Following the same logic I could say something like "no there's no manifold, it fills up the entirety of R^d, it's just that when we sample we don't sample everywhere." It seems tautological to me.

(Plus, "the set of all possible handwritten symbols form a manifold" is a very strong statement, and I think you'd have a hard time backing that up.)

That said, I think the main issue with manifolds that I wanted to talk about was the dense sampling on a single manifold issue. This is required to make most of the theory I know go through (eg., the ISOMAP theory), and is also required in practice otherwise you'll get a meaningless nearest neighbor graph. But if you're densely sampled, and on a single manifold, then there absolutely should be no margin.

@Anonymous2: There really isn't anything :). But, people who do manifold learning almost never use anything complicated about topology. In fact, the fact that the thing is even a manifold (eg., and has local tangent spaces) is almost never used!

@Kevin: Yeah, you're right. Densely sampled means roughly that anywhere there is manifold, you'll find "enough" data points, where "enough" has to do with the noise rate.

@Kevin @Alexandre: Yes, of course these things work in practice :). I guess what I'm saying is that saying that you're using a "densely sampled manifold" comes with a lot of hidden assumptions, which I don't think are ever realized. So the question is: can we pare down these assumptions to something that we might actually believe about our data?

Anonymous said...

To realize the benefits of the manifold assumption, isn't it enough to assume that each class belongs to a separate manifold?

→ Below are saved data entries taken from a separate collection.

LaYMo₂Si₂C (space group Cm, monoclinic) / DFT (r2SCAN) / reflectance at 450 nm 46 % / reflectance at 550 nm 51 % / reflectance at 633 nm 49 % / reflectance at 650 nm 49 %
Mg₈Ga₂Al (space group Immm, orthorhombic) / DFT (r2SCAN) / reflectance at 450 nm 82 % / reflectance at 550 nm 79 % / reflectance at 633 nm 77 % / reflectance at 650 nm 77 %
Mg₂Ni₅GaB₂ (space group P4/mbm, tetragonal) / DFT (r2SCAN) / reflectance at 450 nm 46 % / reflectance at 550 nm 53 % / reflectance at 633 nm 55 % / reflectance at 650 nm 55 %
Pt₄Sn₅ (space group P6₃/mmc, hexagonal) / DFT (r2SCAN) / reflectance at 450 nm 57 % / reflectance at 550 nm 54 % / reflectance at 633 nm 53 % / reflectance at 650 nm 54 %
Y₂ScGa (space group P4/mmm, tetragonal) / DFT (r2SCAN) / reflectance at 450 nm 52 % / reflectance at 550 nm 50 % / reflectance at 633 nm 49 % / reflectance at 650 nm 49 %
Ca₆Ir₇Al₁₆ (space group Fm3̄m, cubic) / DFT (r2SCAN) / reflectance at 450 nm 28 % / reflectance at 550 nm 51 % / reflectance at 633 nm 55 % / reflectance at 650 nm 55 %
NaPd₅As₂ (space group Immm, orthorhombic) / DFT (r2SCAN) / reflectance at 450 nm 47 % / reflectance at 550 nm 51 % / reflectance at 633 nm 54 % / reflectance at 650 nm 55 %
Mg2Pd3Zn4 (space group C2/m) / DFT (r2SCAN) / reflectance at 450 nm 55 % / reflectance at 550 nm 60 % / reflectance at 633 nm 69 % / reflectance at 650 nm 70 %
First-principles data

O-vacancy defect near the interface of an amorphous Al2O3 film on amorphous SiO2, a-Al2O3 side, 4.4 Å from interface 1, site with 3 Al nearest neighbors | TASK (remark: one site in one model; a metastable level in HSE06; the glass itself may hold the carrier; the same calculation in HSE06 missed its lab check) | ε(0/-1) − E_VBM, a-Al2O3 5.16 eV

First-principles data

PBE predicts that NaCl-type SnSe has a Hill shear modulus of 29.61 GPa, a Hill-averaged Young's modulus of 73.86 GPa, a stiffness matrix element C11 of 123.6 GPa, a stiffness matrix element C12 of 11.24 GPa, a stiffness matrix element C44 of 18.71 GPa and a Hill-averaged Poisson ratio of 0.247. Measurements on SnSe (Pnma) find a shear modulus of 9.7 GPa (ultrasonic pulse echo). Measurements on SnSe (α, Pnma) find a Young's modulus of 39 GPa and a Poisson's ratio of 0.22.

TPSS gives rock-salt LaSe (Fm-3m) a DOS near EF (about ±0.2 eV) of 0.605 states/eV per atom and a mean Fermi speed of 6.834 10⁵ m/s.

HSE06@PBE gives ordered Al0.5Ga0.5As (P3m1) (using the AlGaP2 cell parameters) a calculated Eg (direct) of 2.074 eV.

r²SCAN predicts that LiNaCl2 (R-3m) (at 9 GPa) has a calculated Eg (direct) of 7.475 eV.

MEAM (force field) predicts that Fe1 Pt3 (P4/mmm) (pressure: 3 GPa) has an average volume per atom of 14.0 A^3/atom. As measured, Fe1 Pt3 (Pm-3m) at ambient pressure has a volume of 14.42 Å³/atom (diffraction).

PBEsol gives Br1 Cl2 Na3 (I4/mmm) (+3% (110) biaxial strain, out-of-plane dimension fixed) a static dielectric constant ε0 of 7.9.

PBE predicts that Na1 O1 (Immm) (-3.6% (010) biaxial strain, out-of-plane dimension fixed) has a mean nearest-neighbour distance of 1.923 angstrom, a smallest first-neighbour distance of oxygen of 1.534 angstrom and a maximum first-shell bond length around oxygen of 1.534 angstrom.

PET-OMat-S (machine-learned potential) gives Au3 Ni3 Sn2 (R-3m) ((11-20) in-plane biaxial strain of +0.75%) an average volume per atom of 16.7 A^3/atom.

And in that case, there is not necessarily a contradiction with the margin assumption, right?

Unknown said...

Although I see your point, I wonder whether the main problem isn't simply that the manifold assumption is not very likely to hold in many real-world data sets? In particular, the amount of data we need to have a densely sampled manifold grows exponentially with the intrinsic dimensionality of that data. I once saw a study that estimated the intrinsic dimensionality of the space of facial appearance to be about 100, so it seems unlikely we will ever have a data set that densely samples that manifold. Moreover, don't quite a few data sets constitute (fairly) widely separated clusters?

@Anonymous: I am fairly convinced the space of handwritten digits does not form a single manifold, but a bunch of widely separated ones. See, e.g., the t-SNE visualization of the MNIST data at http://homepage.tudelft.nl/19j49/t-SNE_files/mnist_large.jpg

Unknown said...

I think the ideas in the paper "Inference in the Universum" will give you a way to seamlessly combine the two. The key idea is you may have a fairly densely sampled low-d manifold, but only some of the points on it can actually be classified. The rest of the points are just "background" without a ground-truth label. That paper talks about how to do a large-margin classification where the margin is in respect to the manifold space.